Queer employees of German Catholic Church demand respect and visibility

25-01-2022

Central Europe

Lennart Nijenhuis, CNE.news

The Cologne Cathedral (l.) and the church Gross St Martin (r.) are seen in the background as a man hoists a rainbow flag, symbol of the gay and lesbian movement, on 30 June 2017 in Cologne, western Germany. Photo AFP, Oliver Berg

In a joint action, 125 employees of the Catholic Church in Germany have come out as queer and demanded an end to discrimination. Under the motto "Out in Church", they require, among others, a change in church labour law.

The signatories include priests, parish workers, teaching staff and church administration employees, German channel Deutschlandfunk writes. One of the co-initiators, Pastor Mönkebüscher from the city of Hamm, said it was not easy to bring 125 people together. It could be significantly more.

At the same time, Mönkebüscher made it clear that the Church was aware of homosexual or non-binary employees and was also relying on them. If they all stopped practising their profession, the Church and the health system would collapse.

Morals

One of "Out in Church" demands is that coming out should no longer be a reason for dismissal. In addition, defamatory statements on gender and sexuality should be deleted from church doctrine.

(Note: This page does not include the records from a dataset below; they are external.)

ordered InSe0.5S0.5, nanosheet / HSE06@PBE / computed direct gap E_g,dir 2.349 eV
CdZnGe2O6 (R3) / AM05 / average volume per atom 10.7 A^3/atom
RhCo2 (P-6m2) / MACE-MPA-0 (machine-learned potential) / average volume per atom 12.3 A^3/atom
LuPtNiSi2 (I4mm) / MACE-MPA-0 (machine-learned potential) / elastic tensor component C44 59.53 GPa
Sc2Mn2N3Cl3 (P-6m2) / PET-OMat-S (machine-learned potential) / bulk modulus B 52 GPa
YGa2N3 (Immm) / PBEsol (remark: doubtful) / harmonic mean of the directional hole effective masses 0.630 m_e
GeSe2 (P42/mnm) / PBE / DOS within ~0.2 eV of E_F 0.529 states/eV per atom
MgSnO2 (Imma) / PBE+D3(BJ) / average volume per atom 16.4 A^3/atom
delta-WN / SevenNet-l3i5 (machine-learned potential) (remark: without LO-TO splitting) / highest optical phonon frequency at Γ 260 1/cm
NbOI2 (C2) / PBE+D3(BJ) / average volume per atom 26.7 A^3/atom
wolframite-type ScTaO4 (P2/c), -1.5% strain applied along the [001] axis / r²SCAN (remark: doubtful) / harmonic mean of the directional hole effective masses 2.780 m_e
NiO (R-3m), +1% strain applied along the [11-20] axis / PBEsol / lattice constant a 2.923 Å / length of lattice vector c 7.059 Å / D_calc 7.076 g cm⁻³ / mean nearest-neighbour (NN) spacing 2.057 Å / minimum distance from Ni to its nearest neighbors 2.057 Å / first-shell Ni bond distance (max.) 2.064 Å; vs experiment: unstrained NiO (NaCl type, rhombohedrally distorted, R-3m): a = 4.18 Å; unstrained NiO (trigonal, R-3m): density = 6.79 g/cm³ (296 K, X-ray density)
AlBNP (P3m1) / SCAN / formation energy -0.92 eV/atom
TaCrAl10 (P312) / LDA / formation energy -0.14 eV/atom
Na4RuIrO6 (C2), at a pressure of 6 GPa / PBE / magnetic moment per atom 0.25 Bohr magnetons per atom
ordered In0.75Ga0.25P (Pmm2), +3% biaxial strain parallel to (001) / PET-MAD-S 1.6 (machine-learned potential) / total energy per atom referenced to zero strain 11.98 meV per atom / average in-plane normal stress (+ tensile, − compressive) 2.592 GPa
MnFePt6 (Fm-3m) / r²SCAN / magnetic moment per atom 1.20 Bohr magnetons per atom
Sr3AlNbO7 (I4mm) / MACE-MPA-0 (machine-learned potential) / formation energy -3.02 eV/atom
I-AuBr, shear strain of +3.6% between the [001] and [100] directions / LDA (VWN) / computed direct gap E_g,dir 1.583 eV
Na2MnO3 (C2/m) / HSEsol (remark: not the ground state) / computed band-gap energy 3.26 eV
CsAu3Se2 (P-3m1), in the CsAu3S2 lattice / HSE06@PBE / computed band-gap energy 1.95 eV
RuNiSi4 (R-3m) / PET-OMat-S (machine-learned potential) / VRH shear modulus G 31.96 GPa / polycrystalline Young's modulus (Hill) 89.52 GPa / elastic tensor component C11 185.3 GPa / elastic tensor component C12 132.1 GPa / elastic tensor component C13 123.9 GPa / elastic tensor component C33 226.5 GPa
ordered Zr0.5Hf0.5WSi2 (Pm) / PBEsol / D_calc 10.10 g cm⁻³ / mean nearest-neighbour (NN) spacing 2.527 Å / lattice constant a 4.953 Å / unit-cell parameter b 3.977 Å / length of lattice vector c 6.256 Å / β (conventional cell) 90.29 °
ZrNbMn (Imma) / r2SCAN+rVV10 / magnetic moment per atom 0.30 Bohr magnetons per atom
NaF (Fm-3m), in the AgF lattice / PBEsol / Hill-averaged Poisson ratio 0.153 / aggregate compressional wave velocity V_P 4.496 km/s / polycrystalline shear wave velocity 2.877 km/s / θ_D from the mean sound velocity 385.7 K; vs experiment: unstrained NaF (NaCl structure, Fm-3m): transverse speed of sound = 3.323 km/s (polycrystal, derived from elastic constants and density, VRH average); unstrained NaF (cubic, Fm-3m): Poisson's ratio = 0.24 (polycrystal, 293 K), Debye temperature = 492 K (single crystal); unstrained NaF (rock salt, Fm-3m): longitudinal speed of sound = 5.66 km/s (polycrystal)
Co3NiCu3Zn (P-6m2) / MACE-MPA-0 (machine-learned potential) / elastic tensor component C44 45.42 GPa
ordered Hf0.5Ti0.5O2 (Pnc2), +1.2% biaxial strain parallel to (001) / PBEsol / computed direct gap E_g,dir 3.059 eV
Mo2S3Se, sheet, +0.75% uniaxial strain along a shortest lattice vector / PBE / total energy per atom referenced to zero strain 0.566 meV per atom / uniaxial membrane stress (negative in compression) 0.863 N/m
ordered Mg0.5Cd0.5Te (P-4m2), -0.8% strain applied along the [001] axis / PBE (remark: without LO-TO splitting) / highest optical phonon frequency at Γ 246 1/cm
CrB-type NdGa, +1% biaxial strain parallel to (010) / PBE / magnetic moment per atom 1.80 Bohr magnetons per atom
ordered Cd0.5Zn0.5O (Cm) / PBE / average volume per atom 14.6 A^3/atom
BaAg2ZrTe4 (Cmm2) / B3LYP / computed band-gap energy 2.39 eV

Formula  Space group  Functional  Result
La<sub>8</sub>P<sub>3</sub>Te<sub>3</sub>S  R-3m  r2SCAN+rVV10  number of 5d electrons per lanthanum atom in filled states 2.1; number of 4f electrons per lanthanum atom in filled states 0.2; lanthanum 4f band centre (filled states only, Fermi level at zero) -2.26 eV; number of 3p electrons per phosphorus atom in filled states 3.7; phosphorus 3p band centre (filled states only, Fermi level at zero) -2.66 eV; number of 5s electrons per tellurium atom in filled states 1.6
MnTi<sub>4</sub>Te<sub>8</sub>  C2/m  r2SCAN+rVV10  number of 3d electrons per manganese atom in filled states 5.5; manganese 3d band centre (filled states only, Fermi level at zero) -3.50 eV; number of 3d electrons per titanium atom in filled states 2.8; titanium 3d band centre (filled states only, Fermi level at zero) -2.28 eV; number of 5s electrons per tellurium atom in filled states 1.8; tellurium 5s band centre (filled states only, Fermi level at zero) -11.47 eV
Y5SbTe5  C2/m  r2SCAN+rVV10  number of 4d electrons per yttrium atom in filled states 2.1; number of 5s electrons per antimony atom in filled states 1.5; antimony 5s band centre (filled states only, Fermi level at zero) -10.07 eV; number of 5p electrons per antimony atom in filled states 3.9; antimony 5p band centre (filled states only, Fermi level at zero) -3.12 eV; number of 5s electrons per tellurium atom in filled states 1.7
BaTc<sub>2</sub>F<sub>11</sub>  I4/mcm  r2SCAN  number of 5p electrons per barium atom in filled states 6.0; centre of gravity of the occupied Ba 5p states with respect to the top of the valence band -10.76 eV; number of 4d electrons per technetium atom in filled states 4.4; centre of gravity of the occupied Tc 4d states with respect to the top of the valence band -3.97 eV; number of 2p electrons per fluorine atom in filled states 5.5; centre of gravity of the occupied F 2p states with respect to the top of the valence band -4.15 eV
NaTi<sub>2</sub>N<sub>3</sub>  Cmcm  r2SCAN  number of 3d electrons per titanium atom in filled states 2.2; centre of gravity of the occupied Ti 3d states with respect to the top of the valence band -3.05 eV; number of 2p electrons per nitrogen atom in filled states 4.2; centre of gravity of the occupied N 2p states with respect to the top of the valence band -2.72 eV
rhombohedral CeFe3B4O12  R32, No. 155  r2SCAN+U  number of 2p electrons per boron atom in filled states 1.0; centre of gravity of the occupied B 2p states with respect to the top of the valence band -6.62 eV; number of 2p electrons per oxygen atom in filled states 5.0; centre of gravity of the occupied O 2p states with respect to the top of the valence band -5.02 eV
BaYFe<sub>2</sub>O<sub>5</sub>  Pmma  r2SCAN+U  number of 2p electrons per oxygen atom in filled states 5.1; centre of gravity of the occupied O 2p states with respect to the top of the valence band -3.69 eV
NbRuRhAu  Pmmm  r2SCAN  number of 4d electrons per niobium atom in filled states 4.1; niobium 4d band centre (filled states only, Fermi level at zero) -3.25 eV; number of 4d electrons per ruthenium atom in filled states 7.4; ruthenium 4d band centre (filled states only, Fermi level at zero) -2.44 eV; number of 4d electrons per rhodium atom in filled states 8.3; rhodium 4d band centre (filled states only, Fermi level at zero) -2.84 eV
K2PdU3O12  R-3m  r2SCAN  number of 5f electrons per uranium atom in filled states 2.4; centre of gravity of the occupied U 5f states with respect to the top of the valence band -2.14 eV; number of 2p electrons per oxygen atom in filled states 4.6; centre of gravity of the occupied O 2p states with respect to the top of the valence band -2.38 eV
K3Ce2ThSe6  C2/m  r2SCAN+rVV10  number of 5f electrons per thorium atom in filled states 0.6; thorium 5f band centre (filled states only, Fermi level at zero) -3.39 eV; number of 4p electrons per selenium atom in filled states 4.8; selenium 4p band centre (filled states only, Fermi level at zero) -3.92 eV
Zr<sub>8</sub>Pd<sub>3</sub>Zn  P4/mmm  r2SCAN  number of 4d electrons per zirconium atom in filled states 3.1; zirconium 4d band centre (filled states only, Fermi level at zero) -1.69 eV; number of 4d electrons per palladium atom in filled states 9.2; palladium 4d band centre (filled states only, Fermi level at zero) -3.83 eV; number of 3d electrons per zinc atom in filled states 9.9; zinc 3d band centre (filled states only, Fermi level at zero) -7.34 eV
PtO<sub>2</sub>  Cmce  r2SCAN+rVV10  number of 5d electrons per platinum atom in filled states 7.6; centre of gravity of the occupied Pt 5d states with respect to the top of the valence band -3.70 eV; number of 2p electrons per oxygen atom in filled states 4.8; centre of gravity of the occupied O 2p states with respect to the top of the valence band -4.25 eV
LaTaN<sub>3</sub>  Cm  r2SCAN  number of 5d electrons per lanthanum atom in filled states 1.4; centre of gravity of the occupied La 5d states with respect to the top of the valence band -2.87 eV; number of 4f electrons per lanthanum atom in filled states 0.3; centre of gravity of the occupied La 4f states with respect to the top of the valence band -1.45 eV; number of 5d electrons per tantalum atom in filled states 2.7; centre of gravity of the occupied Ta 5d states with respect to the top of the valence band -3.64 eV
Rb<sub>3</sub>K<sub>2</sub>InCl<sub>6</sub>  C2/m  r2SCAN+rVV10  number of 5p electrons per indium atom in filled states 0.8; number of 3p electrons per chlorine atom in filled states 5.7; centre of gravity of the occupied Cl 3p states with respect to the top of the valence band -2.14 eV
MnTi<sub>2</sub>Te<sub>6</sub>  P-3m1  r2SCAN+rVV10  number of 5p electrons per tellurium atom in filled states 4.4; tellurium 5p band centre (filled states only, Fermi level at zero) -2.92 eV
ordered Cs<sub>0.8</sub>Rb<sub>0.2</sub>Br  Immm  r2SCAN+rVV10  number of 5p electrons per cesium atom in filled states 6.0; centre of gravity of the occupied Cs 5p states with respect to the top of the valence band -6.23 eV; number of 4p electrons per rubidium atom in filled states 6.0; centre of gravity of the occupied Rb 4p states with respect to the top of the valence band -8.83 eV; number of 4p electrons per bromine atom in filled states 5.8; centre of gravity of the occupied Br 4p states with respect to the top of the valence band -0.30 eV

The coming out of the employees can have consequences under labour law – up to and including dismissal, German Domradio reports. This is because church employees enter loyalty obligations with their employment contracts. These stipulate that employees must live their lives by the Church's teachings on faith and morals.

TV documentary

The initiative is supported by numerous church associations, such as the Central Committee of German Catholics. The network calls on all LGBT people who work full-time or in an honorary capacity for the Catholic Church to join the initiative. Bishops are called upon to declare their support for the manifesto publicly.

The demands are not really new: Catholic sexual morality should be further developed based on new findings in the human sciences and theology, blessing ceremonies should also be held for same-sex couples, and sexual orientation should no longer be a problem for employment.

What is new, however, is the force with which they are being raised: 120 people came out on Monday evening in the TV documentary "Wie Gott sie schuf" (As God created them) on the German TV channel ARD and as part of the campaign "#OutInChurch – for a church without fear".